Oireachtas Joint and Select Committees
Thursday, 13 February 2014
Joint Oireachtas Committee on Health and Children
Public Health (Standardised Packaging of Tobacco) Bill 2013: Discussion (Resumed)
12:50 pm
Mr. John Mallon:
Let me continue. I am merely giving members the benefit of my experience and of the hundreds of discussions I have had with smokers. Reference was made earlier to the need to engage with smokers. The problem, as I see it, is that all of the restrictions, bans, penalties and impositions that smokers have endured, including high pricing and so on, do not amount to an engagement with smokers. It is always about talking at rather than to smokers. There is a huge chasm between the official line, as reflected in this committee, and the views of the many smokers I have met throughout the country. A member observed today that it is difficult to be a politician. Perhaps there is a general cynicism about the place but I certainly do not get the impression that smokers feel engaged with by Government. In my view, this lack of engagement is part of the reason that the numbers of smokers are not falling as quickly as members would like.

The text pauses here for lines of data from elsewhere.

Formula & System & Functional & Remark & Result \\
\hline
the reaction CHCCCH* → CHCCC* + H* on Mo(110) & - & harmonic transition-state theory on rev-vdW-DF2 & this method missed its lab check on barriers & log10 k$_{fwd}$ (s⁻¹) at 200 °C 4.9; log10 k$_{fwd}$ (s⁻¹) at 300 °C 6.4; log10 k$_{fwd}$ (s⁻¹) at 400 °C 7.4; log10 of the backward rate constant in site⁻¹ s⁻¹ at 300 °C and unit coverages 4.0; log10 of the fraction of gas-phase collisions with the surface that lead to reaction at 300 °C 0.0 \\
elementary step CHCHCHCHCCHC* + O* → CCHCHCHCCHC* + OH* on Rh(111) & - & harmonic transition-state theory on optB88-vdW//rev-vdW-DF2 & the same calculation in rev-vdW-DF2 missed its lab check on barriers & log10 of the forward rate coefficient in s⁻¹ per surface site at 200 °C, for unit coverages of the reactants -1.1; log10 of the forward rate coefficient in s⁻¹ per surface site at 300 °C, for unit coverages of the reactants 1.5; log10 of the forward rate coefficient in s⁻¹ per surface site at 400 °C, for unit coverages of the reactants 3.3; log10 of the backward rate constant in site⁻¹ s⁻¹ at 300 °C and unit coverages 2.3 \\
formation of Rh(PF3)2* and AlCl* from RhCl(PF3)2* and Al* on the Al/Rh-terminated RhAl (110) facet & - & harmonic transition-state theory on rev-vdW-DF2 & this method missed its lab check on barriers & log10 of the forward rate coefficient in s⁻¹ per surface site at 200 °C, for unit coverages of the reactants 11.2; log10 of the forward rate coefficient in s⁻¹ per surface site at 300 °C, for unit coverages of the reactants 11.4; log10 of the forward rate coefficient in s⁻¹ per surface site at 400 °C, for unit coverages of the reactants 11.7; log10 of the backward rate constant in site⁻¹ s⁻¹ at 300 °C and unit coverages -3.1 \\
the reaction CH3C(CH2)N* → CH3C(CH)N* + H* on W(110) & - & harmonic transition-state theory on rev-vdW-DF2 & this method missed its lab check on barriers & log10 k$_{fwd}$ (s⁻¹) at 200 °C 10.4; log10 k$_{fwd}$ (s⁻¹) at 300 °C 10.9; log10 k$_{fwd}$ (s⁻¹) at 400 °C 11.2; log10 of the backward rate constant in site⁻¹ s⁻¹ at 300 °C and unit coverages 5.2 \\
the reaction HCl* → Cl* + H* on Al-terminated θ-CuAl2(001) & - & harmonic transition-state theory on r2SCAN+rVV10//rev-vdW-DF2 & the same calculation in rev-vdW-DF2 missed its lab check on barriers & log10 k$_{fwd}$ (s⁻¹) at 200 °C 12.2; log10 k$_{fwd}$ (s⁻¹) at 300 °C 12.2; log10 k$_{fwd}$ (s⁻¹) at 400 °C 12.1; log10 of the backward rate constant in site⁻¹ s⁻¹ at 300 °C and unit coverages -0.3; log10 of the fraction of gas-phase collisions with the surface that lead to reaction at 300 °C -0.4 \\
surface reaction MoI$_4$* + SiH$_3$* ⟶ MoI$_3$* + SiH$_3$I* on the Si-terminated tetragonal MoSi$_2$(112) slab & - & harmonic transition-state theory on r2SCAN+rVV10//rev-vdW-DF2 & the same calculation in rev-vdW-DF2 missed its lab check on barriers; a lower path, on which other bonds change too, may exist; no saddle, as the path falls straight to the products; further bonds break past the saddle & log10 of the forward rate coefficient in s⁻¹ per surface site at 200 °C, for unit coverages of the reactants 6.6; log10 of the forward rate coefficient in s⁻¹ per surface site at 300 °C, for unit coverages of the reactants 7.3; log10 of the forward rate coefficient in s⁻¹ per surface site at 400 °C, for unit coverages of the reactants 7.8; log10 of the backward rate constant in site⁻¹ s⁻¹ at 300 °C and unit coverages 2.2 \\
reaction Rh(Cp)* → Rh(cyclo[CCHCHCHCH])* + H* on Si-terminated MnP-type RhSi(011) (axes b < a < c) & - & harmonic transition-state theory on r2SCAN+rVV10//rev-vdW-DF2 & the same calculation in rev-vdW-DF2 missed its lab check on barriers; the barrier may be too low, as DFT didn't follow the whole path & log10 k$_{fwd}$ (s⁻¹) at 200 °C -5.6; log10 k$_{fwd}$ (s⁻¹) at 300 °C -2.5; log10 k$_{fwd}$ (s⁻¹) at 400 °C -0.3; log10 of the backward rate constant in site⁻¹ s⁻¹ at 300 °C and unit coverages 1.0 \\
the reaction Ni(CO)4* → Ni(CO)3* + CO* on Ni/Si-terminated NiSi(111) precovered with 2.6 Si per nm² & 1.16 nm² cell & harmonic transition-state theory on optB88-vdW//rev-vdW-DF2 & the same calculation in rev-vdW-DF2 missed its lab check on clean surfaces' barriers; only an estimate, as no saddle converged; may be too fast, as any rise to the separated fragments isn't counted & log10 k$_{fwd}$ (s⁻¹) at 200 °C 3.9; log10 k$_{fwd}$ (s⁻¹) at 300 °C 5.2; log10 k$_{fwd}$ (s⁻¹) at 400 °C 6.2; log10 of the fraction of gas-phase collisions with the surface that lead to reaction at 300 °C -6.6 \\
the reaction SiI* + H* → HI* + Si* on Si-terminated NbSi2(10-12) & - & harmonic transition-state theory on rev-vdW-DF2 & this method missed its lab check on barriers; a pose with a barely broken bond is lower; the saddle is mainly another motion than the bond's breaking & log10 of the forward rate coefficient in s⁻¹ per surface site at 200 °C, for unit coverages of the reactants -6.9; log10 of the forward rate coefficient in s⁻¹ per surface site at 300 °C, for unit coverages of the reactants -3.2; log10 of the forward rate coefficient in s⁻¹ per surface site at 400 °C, for unit coverages of the reactants -0.6 \\
the reaction (CH3)3CNH* → (CH3)3CN* + H* on Si-terminated Mo3Si(110) & - & harmonic transition-state theory on rev-vdW-DF2 & this method missed its lab check on barriers & log10 k$_{fwd}$ (s⁻¹) at 200 °C 2.4; log10 k$_{fwd}$ (s⁻¹) at 300 °C 4.3; log10 k$_{fwd}$ (s⁻¹) at 400 °C 5.6; log10 of the backward rate constant in site⁻¹ s⁻¹ at 300 °C and unit coverages 5.0 \\
the reaction SiHCH3* → CH3* + SiH* on Si-terminated TiSi(210) (axes b < c < a) & - & harmonic transition-state theory on RPBE//rev-vdW-DF2 & - & log10 k$_{fwd}$ (s⁻¹) at 200 °C -2.4; log10 k$_{fwd}$ (s⁻¹) at 300 °C 0.3; log10 k$_{fwd}$ (s⁻¹) at 400 °C 2.2; log10 of the backward rate constant in site⁻¹ s⁻¹ at 300 °C and unit coverages 9.5 \\
SiBrCl$_2$(ads) → SiBrCl(ads) + Cl(ads) on Si-terminated tetragonal WSi$_2$(112) & - & harmonic transition-state theory on rev-vdW-DF2 & this method missed its lab check on barriers & log10 k$_{fwd}$ (s⁻¹) at 200 °C 10.7; log10 k$_{fwd}$ (s⁻¹) at 300 °C 11.0; log10 k$_{fwd}$ (s⁻¹) at 400 °C 11.2; log10 of the backward rate constant in site⁻¹ s⁻¹ at 300 °C and unit coverages 7.1 \\
dissociation of adsorbed Mo(NH$_2$)F$_5$ into adsorbed Mo(NH$_2$)F$_4$ and F on Mo/N-terminated β-Mo$_2$N(001) & - & harmonic transition-state theory on r2SCAN+rVV10//rev-vdW-DF2 & the same calculation in rev-vdW-DF2 missed its lab check on barriers; may include the slab's own magnetism & log10 k$_{fwd}$ (s⁻¹) at 200 °C 7.6; log10 k$_{fwd}$ (s⁻¹) at 300 °C 8.4; log10 k$_{fwd}$ (s⁻¹) at 400 °C 9.0; log10 of the backward rate constant in site⁻¹ s⁻¹ at 300 °C and unit coverages -11.0 \\
reaction IrO(hfac)* → Ir(hfac)* + O* on Ir(111) & hfac: hexafluoroacetylacetonate & harmonic transition-state theory on optB88-vdW//rev-vdW-DF2 & the same calculation in rev-vdW-DF2 missed its lab check on barriers & log10 k$_{fwd}$ (s⁻¹) at 200 °C 7.4; log10 k$_{fwd}$ (s⁻¹) at 300 °C 8.6; log10 k$_{fwd}$ (s⁻¹) at 400 °C 9.5; log10 of the backward rate constant in site⁻¹ s⁻¹ at 300 °C and unit coverages 6.7 \\
decomposition SiI$_3$CH$_2$CHCH$_2$* → SiI$_2$CH$_2$CHCH$_2$* + I* over Ni-terminated δ-Ni$_2$Si(100), indexed with b < a < c & - & harmonic transition-state theory on r2SCAN+rVV10//rev-vdW-DF2 & the same calculation in rev-vdW-DF2 missed its lab check on barriers & log10 k$_{fwd}$ (s⁻¹) at 200 °C 8.1; log10 k$_{fwd}$ (s⁻¹) at 300 °C 8.9; log10 k$_{fwd}$ (s⁻¹) at 400 °C 9.4; log10 of the backward rate constant in site⁻¹ s⁻¹ at 300 °C and unit coverages -13.5; log10 of the fraction of gas-phase collisions with the surface that lead to reaction at 300 °C 0.0 \\
the reaction cyclo[C(C(C)2)CHCHC(CH2)CHCH]* → cyclo[C(CC)CHCHC(CH2)CHCH]* + C* on Ru(0001) & - & harmonic transition-state theory on optB88-vdW//rev-vdW-DF2 & the same calculation in rev-vdW-DF2 missed its lab check on barriers & log10 k$_{fwd}$ (s⁻¹) at 200 °C 3.0; log10 k$_{fwd}$ (s⁻¹) at 300 °C 4.8; log10 k$_{fwd}$ (s⁻¹) at 400 °C 6.1; log10 of the backward rate constant in site⁻¹ s⁻¹ at 300 °C and unit coverages 3.7 \\
elementary step CH$_3$CH$_2$CH$_2$* → CH$_3$CH$_2$CH* + H* over the silicon-terminated (021) facet of C49-phase TiSi$_2$ (axis convention a < c < b) & - & harmonic transition-state theory on rev-vdW-DF2 & this method missed its lab check on barriers & log10 k$_{fwd}$ (s⁻¹) at 200 °C 4.3; log10 k$_{fwd}$ (s⁻¹) at 300 °C 5.8; log10 k$_{fwd}$ (s⁻¹) at 400 °C 6.8; log10 of the backward rate constant in site⁻¹ s⁻¹ at 300 °C and unit coverages 8.9 \\
the reaction Ta(N(CH3)2)2* → Ta(CH3NCH2)(N(CH3)2)* + H* on Al-terminated Al3Ta(110) & - & harmonic transition-state theory on RPBE//rev-vdW-DF2 & the barrier may be too low, as DFT didn't follow the whole path & log10 k$_{fwd}$ (s⁻¹) at 200 °C 9.7; log10 k$_{fwd}$ (s⁻¹) at 300 °C 10.2; log10 k$_{fwd}$ (s⁻¹) at 400 °C 10.5; log10 of the backward rate constant in site⁻¹ s⁻¹ at 300 °C and unit coverages 9.6 \\
the reaction Ru(CH3C(O)CC(CH3)O)* → Ru* + CH3C(O)CC(CH3)O* on Al-terminated RuAl(100) & - & harmonic transition-state theory on r2SCAN+rVV10//rev-vdW-DF2 & the same calculation in rev-vdW-DF2 missed its lab check on barriers & log10 k$_{fwd}$ (s⁻¹) at 200 °C 3.9; log10 k$_{fwd}$ (s⁻¹) at 300 °C 5.5; log10 k$_{fwd}$ (s⁻¹) at 400 °C 6.6; log10 of the backward rate constant in site⁻¹ s⁻¹ at 300 °C and unit coverages 3.1 \\
dissociation of adsorbed HCO into CO* and H* on Si-terminated TaSi$_2$(10-12) & - & harmonic transition-state theory on optB88-vdW//rev-vdW-DF2 & the same calculation in rev-vdW-DF2 missed its lab check on barriers; the surface itself rearranges & log10 k$_{fwd}$ (s⁻¹) at 200 °C 5.6; log10 k$_{fwd}$ (s⁻¹) at 300 °C 7.0; log10 k$_{fwd}$ (s⁻¹) at 400 °C 8.0; log10 of the backward rate constant in site⁻¹ s⁻¹ at 300 °C and unit coverages 3.7 \\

From a personal perspective, plain packaging makes no difference to me one way or the other. I smoke rolled tobacco, which I keep in a tin. However, this particular proposal is another aspect of the attempt to denormalise smokers, to make an ordinary citizen like me somehow abnormal for doing something which, for all my life, it has been quite normal to do. I had the right to decide to take up smoking and I have the right to quit. I have the freedom to make those decisions, as I do in regard to alcohol and all other lifestyle issues. There is far too much hysteria and drama around this topic. A bit of common sense is required and an emphasis on education for children. As it turned out, the education my wife and I gave our children was sufficient for both of them to decide against drinking and smoking. Moreover, I have seen no evidence, although I probably would not recognise it if I did, that either of them takes drugs. Applying some degree of common sense and intelligence to the discussion, rather than hysteria and name calling, would be far more beneficial. That is the view from the smokers' side.